• Supplied text:

*** Begin section ***

## robotxt

[![Build Status][action-badge]][action-url]
[![Crate Docs][docs-badge]][docs-url]
[![Crate Version][crates-badge]][crates-url]
[![Crate Coverage][coverage-badge]][coverage-url]

**Also check out other `spire-rs` projects
[here](https://github.com/spire-rs).**

[action-badge]: https://img.shields.io/github/actions/workflow/status/spire-rs/kit/build.yaml?branch=main&label=build&logo=github&style=flat-square
[action-url]: https://github.com/spire-rs/kit/actions/workflows/build.yaml
[crates-badge]: https://img.shields.io/crates/v/robotxt.svg?logo=rust&style=flat-square
[crates-url]: https://crates.io/crates/robotxt
[docs-badge]: https://img.shields.io/docsrs/robotxt?logo=Docs.rs&style=flat-square
[docs-url]: http://docs.rs/robotxt
[coverage-badge]: https://img.shields.io/codecov/c/github/spire-rs/kit?logo=codecov&logoColor=white&style=flat-square
[coverage-url]: https://app.codecov.io/gh/spire-rs/kit

The implementation of the robots.txt (or URL exclusion) protocol in the Rust
programming language with the support of `crawl-delay`, `sitemap` and universal
`*` match extensions (according to the RFC specification).

*** End section ***

• Exercise directions: According to the robotxt README, in which programming language is the robots.txt protocol implemented?

• Extracted entries:
*** Begin section ***

Simulation summary

Within PET-OMAD-S+D3(BJ) (machine-learned potential), InGaAl2N4 in R-3m (-3% uniaxial strain along [0001], other dimensions held) is found to have a ΔE vs. the undeformed cell of 16.13 meV/atom and an axial stress under uniaxial loading (tensile positive) of -18.09 GPa.
Within GFN1-xTB (tight binding), In2AlP2As in P3m1 (-3% biaxial strain in the (0001) plane) is found to have a ΔE vs. the undeformed cell of 17.34 meV/atom and an avg. in-plane stress (+ = tension) of -3.850 GPa.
Computed values

| Formula | Symmetry | Functional | Bulk modulus [GPa] |
|---|---|---|---|
| Pd2Au3In3 | P-62m | HSE06 | 117 |
| Mg2Na2PAs | P4mm, #99 | PBEsol | 37 |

Simulation summary

formula	symmetry	expt.	functional	result
orthorhombic Mo2RhAg	Pmmm, #47	-	DFT-r2SCAN	theoretical density 10.96 g/cm3; average nearest-neighbor distance ⟨dNN⟩ 2.635 angstrom; cell length a 2.718 angstrom; lattice parameter b 4.119 angstrom; c-axis length 5.450 angstrom; mean bond length between the Ag site and its 12 nearest neighbours 2.815 angstrom
monoclinic CuGaSeS	Cc, #9	-	DFT-r2SCAN	theoretical density 5.034 g/cm3; average nearest-neighbor distance ⟨dNN⟩ 2.318 angstrom; cell length a 7.728 angstrom; lattice parameter b 7.729 angstrom; c-axis length 6.615 angstrom; conventional unit cell angle β 125.3 deg
ZrTaC2	P4mm	-	DFT-r2SCAN	theoretical density 10.25 g/cm3; average nearest-neighbor distance ⟨dNN⟩ 2.245 angstrom; cell length a 3.240 angstrom; c-axis length 13.72 angstrom; mean bond length between the Zr site and its 6 nearest neighbours 2.306 angstrom
orthorhombic In2Ga3AsP4	Imm2, #44	-	DFT-r2SCAN	theoretical density 4.635 g/cm3; average nearest-neighbor distance ⟨dNN⟩ 2.424 angstrom; cell length a 3.996 angstrom; lattice parameter b 4.007 angstrom; c-axis length 28.54 angstrom; mean bond length between the P site and its 4 nearest neighbours 2.445 angstrom
tetragonal MoAl3	P4/mmm, #123	-	DFT-r2SCAN	theoretical density 4.729 g/cm3; average nearest-neighbor distance ⟨dNN⟩ 2.743 angstrom; cell length a 2.743 angstrom; c-axis length 8.257 angstrom; mean bond length between the Mo site and its 12 nearest neighbours 2.783 angstrom
orthorhombic magnesium indate (MgIn2O4)	Cmcm, #63	-	DFT-r2SCAN	theoretical density 6.473 g/cm3; average nearest-neighbor distance ⟨dNN⟩ 2.133 angstrom; cell length a 3.072 angstrom; lattice parameter b 10.32 angstrom; c-axis length 10.29 angstrom; mean bond length between the In site and its 6 nearest neighbours 2.183 angstrom
orthorhombic CaSn4S5	Immm, #71	-	DFT-HSE06	theoretical density 4.585 g/cm3; average nearest-neighbor distance ⟨dNN⟩ 2.876 angstrom; cell length a 4.101 angstrom; lattice parameter b 5.798 angstrom; c-axis length 20.57 angstrom; mean nearest-neighbour (NN) distance of tin for a coordination number of 6 2.911 angstrom
monoclinic YAgTe2	C2/m, #12	YAgTe2 (trigonal, CuScS2 type, P3m1): density 6.6 g/cm³ (X-ray)	DFT-r2SCAN	theoretical density 6.493 g/cm3; average nearest-neighbor distance ⟨dNN⟩ 3.055 angstrom; cell length a 7.545 angstrom; lattice parameter b 4.357 angstrom; c-axis length 7.032 angstrom; conventional unit cell angle β 90.07 deg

formula; symmetry; system; method; remark; result; observed
rutile O₂Sn; -; uniaxial strain ε = -3% along [001]; HSE; -; calculated band gap 3.1 eV; unstrained O2Sn (P42/mnm): band gap 3.6 eV (bulk)
Cd3Zn2Se2Te3; Imm2; -; rev-vdW-DF2; doubtful: it includes the strain energy of another functional's geometry; formation energy -0.5 eV/atom; -
ordered Ba₀.₅Sr₀.₅ZnSi₀.₅Ge₀.₅; P3m1; -; r²SCAN; -; formation energy -0.6 eV/atom; -
CCdN₂; R-3m; (0001) biaxial strain, ε_∥ = +1%, ε_⊥ = 0; evGW0@r²SCAN; -; calculated smallest direct gap 4.019 eV; -
CsBr3; R-3m; -; HSE; -; volume 40 Å³/atom; -
ScAlN2; I41/amd; -; GGA-PBEsol; doubtful; "mean electronic relative permittivity 8.049; long-wavelength refractive index (mean over directions) 2.837"; -
Cl₅Cs₂MoO; I4mm; -; r²SCAN; -; volume 30 Å³/atom; -
AgPd₃Ti₂; P4mm; -; GGA-PBEsol; -; "density of states within about 0.2 eV of the Fermi level 0.445 states/eV per atom; Drude plasma energy (mean over directions) 3.731 eV; Drude plasma energy (in the basal plane) 4.124 eV; Drude plasma energy (along c) 2.782 eV; resistivity times mean free path, ρλ (mean over directions) 17.38 10⁻¹⁶ Ω m²; resistivity times mean free path, ρλ (in the basal plane) 14.03 10⁻¹⁶ Ω m²"; -
ordered Hg₀.₇₅Mg₀.₂₅Se; R3m; -; GGA-PBEsol; -; "elastic constant C44 12.24 GPa; Poisson's ratio (Hill average) 0.371; longitudinal speed of sound in a polycrystal 3.149 km/s; transverse speed of sound in a polycrystal 1.427 km/s; elastic Debye temperature 157.4 K"; -
Ga₂La₃; I4/mmm; (001) biaxial strain, ε_∥ = +3%, ε_⊥ = 0; r²SCAN; without LO-TO splitting; highest zone-center phonon frequency 113 cm-1; -
Mg₂O₄Si; Cmc2₁; (001) biaxial strain, ε_∥ = +2.4%, ε_⊥ = 0; HSE; -; calculated band gap 6.2 eV; unstrained Mg2O4Si (forsterite, Pnma): band gap 8.8 eV
N₂NbV; P3m1; -; r²SCAN; -; phonon-limited resistivity at 300 K 87 μΩ cm; -
Cl₆HgPt; C2/m; -; r²SCAN+D3(BJ); without LO-TO splitting; highest zone-center phonon frequency 337 cm-1; -
PtTa₂V; P4/mmm; -; GGA-PBEsol; -; bulk modulus 235 GPa; -
CuMgPtTi; F-43m; -; PET-OMat-S (machine-learned potential); -; lowest optical phonon at the zone centre (negative if imaginary) 88.45 cm⁻¹; -
CaZn2; Fd-3m; -; r²SCAN; -; phonon-limited resistivity at 300 K 17 μΩ cm; -
AsN₂STi₄; P-6m2; -; optB88-vdW; -; formation energy -1.6 eV/atom; -
Au₃La₄Zn; P4/mmm; at 8 GPa; r²SCAN+SOC; -; volume 24 Å³/atom; -
LuScCCl2; P2/m; -; MS-PBEl; doubtful: it includes the strain energy of another functional's geometry; energy of mixing from Lu2CCl2 and Sc2CCl2 in the R-3m structure 5.571 meV/atom; -
ordered ZnSn₀.₅Ge₀.₅N₂; I-4; uniaxial strain ε = -0.5% along [001]; mBJ; -; calculated band gap 1.9 eV; -
Cl₃GeH₄N; R3; -; HSE06+D3; -; "lattice constant a 7.111 Å; lattice constant c 11.28 Å; density 1.988 g/cm³; mean distance to the nearest neighbour 1.587 Å; shortest distance from Ge to its first shell of neighbours 2.352 Å; longest distance from Ge to its first shell of neighbours 2.352 Å"; -
Ba₄Zn; I4/m; -; HSE; -; lowest optical phonon at the zone centre (negative if imaginary) 41.27 cm⁻¹; -
Al₄AsIn₂P₅; P3m1; -; DD-RSH-CAM; -; calculated band gap 2.1 eV; -
NbO₈P₂Sr; C2/m; -; r²SCAN; -; "density 3.765 g/cm³; mean distance to the nearest neighbour 1.655 Å; lattice constant a 8.222 Å; lattice constant b 5.319 Å; lattice constant c 7.488 Å; β of the conventional cell 93.66 °"; -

Simulation summary

silver chromium disulfide (R3m, #160), (11-20)-oriented surface, 5.2 Å thick by DFT-PBE => net magnetic moment 0.75 μB/atom
CoCu (P63/mmc), (10-10) surface, 4.3 Å film by RPBE => net magnetic moment 0.88 μB/atom
vanadium(IV) selenide (P-3m1, #164) by PBE+D3(BJ) (remark: not the ground state) => net magnetic moment 0.15 μB/atom
AgCo (R-3m, #166) by BLYP => net magnetic moment 0.83 μB/atom
Fe2Ni3, (100)-cut slab, parent-cubic {211} orientation, with a thickness of about 7 Å by PW91 => net magnetic moment 1.51 μB/atom
inverse Heusler Mn2RuSi (F-43m, #216), (110)-oriented surface, 4.0 Å thick by DFT-r2SCAN => net magnetic moment 2.00 μB/atom
F4InTi (P-43m, #215), (110)-oriented surface, 7.2 Å thick by DFT-PBEsol => net magnetic moment 0.17 μB/atom
ilmenite nickel titanium oxide (R-3, #148) by DFT (LDA) => net magnetic moment 0.40 μB/atom; vs expt.: saturation moment per atom 0.446 μB (in a saturating field, 1.5 K, pulsed-field magnetisation)
α-manganese monosulfide (Fm-3m, #225) by revPBE (remark: not the ground state) => net magnetic moment 2.31 μB/atom
InCr3O4Cl4 (Pmm2) by r2SCAN+rVV10 => net magnetic moment 0.75 μB/atom
Co2Sb (P4/nmm), (100) surface, 7.4 Å film by DFT (LDA) => net magnetic moment 0.68 μB/atom
O8TiV3 (Immm, #71), (010)-oriented surface, 9.7 Å thick by DFT-PBEsol => net magnetic moment 0.25 μB/atom
CSTl2V (P-6m2, #187) by DFT (LDA) => net magnetic moment 0.15 μB/atom
CO2V2 (I-4m2, #119), 2D sheet, N = 2 layers by PBE+D3(BJ) => net magnetic moment 0.15 μB/atom
MnFePtCo (P4mm), (110) surface, 4.1 Å film by DFT-r2SCAN => net magnetic moment 2.38 μB/atom
CoFe, (010) film, about 10 Å thick ({110} on the underlying cubic axes), with Cu for the outermost Fe by DFT-PBEsol => net magnetic moment 1.65 μB/atom
IrO3Ti (R3c, #161) by DFT-PBE => net magnetic moment 0.20 μB/atom
Co2Fe2Mn (Imm2, #44) by DFT (LDA) (remark: doubtful) => net magnetic moment 0.35 μB/atom
MnTe (P63/mmc), (11-20) surface, 4.1 Å film by DFT-PBEsol (remark: not the ground state) => net magnetic moment 2.12 μB/atom
TaMnGe4 (C2/m), (100) surface, 8.2 Å film by DFT-PBEsol => net magnetic moment 0.30 μB/atom
Mn3Fe2Pt3Ni4 (Pm) by DFT-PBEsol (remark: not the ground state) => net magnetic moment 1.31 μB/atom
nickel by DFT-r2SCAN => net magnetic moment 0.73 μB/atom; vs expt.: saturation moment per atom 0.606 μB (fcc, 0 K)
alpha-manganese sulphate by DFT-PBEsol => net magnetic moment 0.83 μB/atom
Pt2Mo-type Ni2V (Immm, #71), (010)-oriented surface, 5.3 Å thick by DFT-PBEsol => net magnetic moment 0.33 μB/atom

*** End section ***

• Expected answer: Rust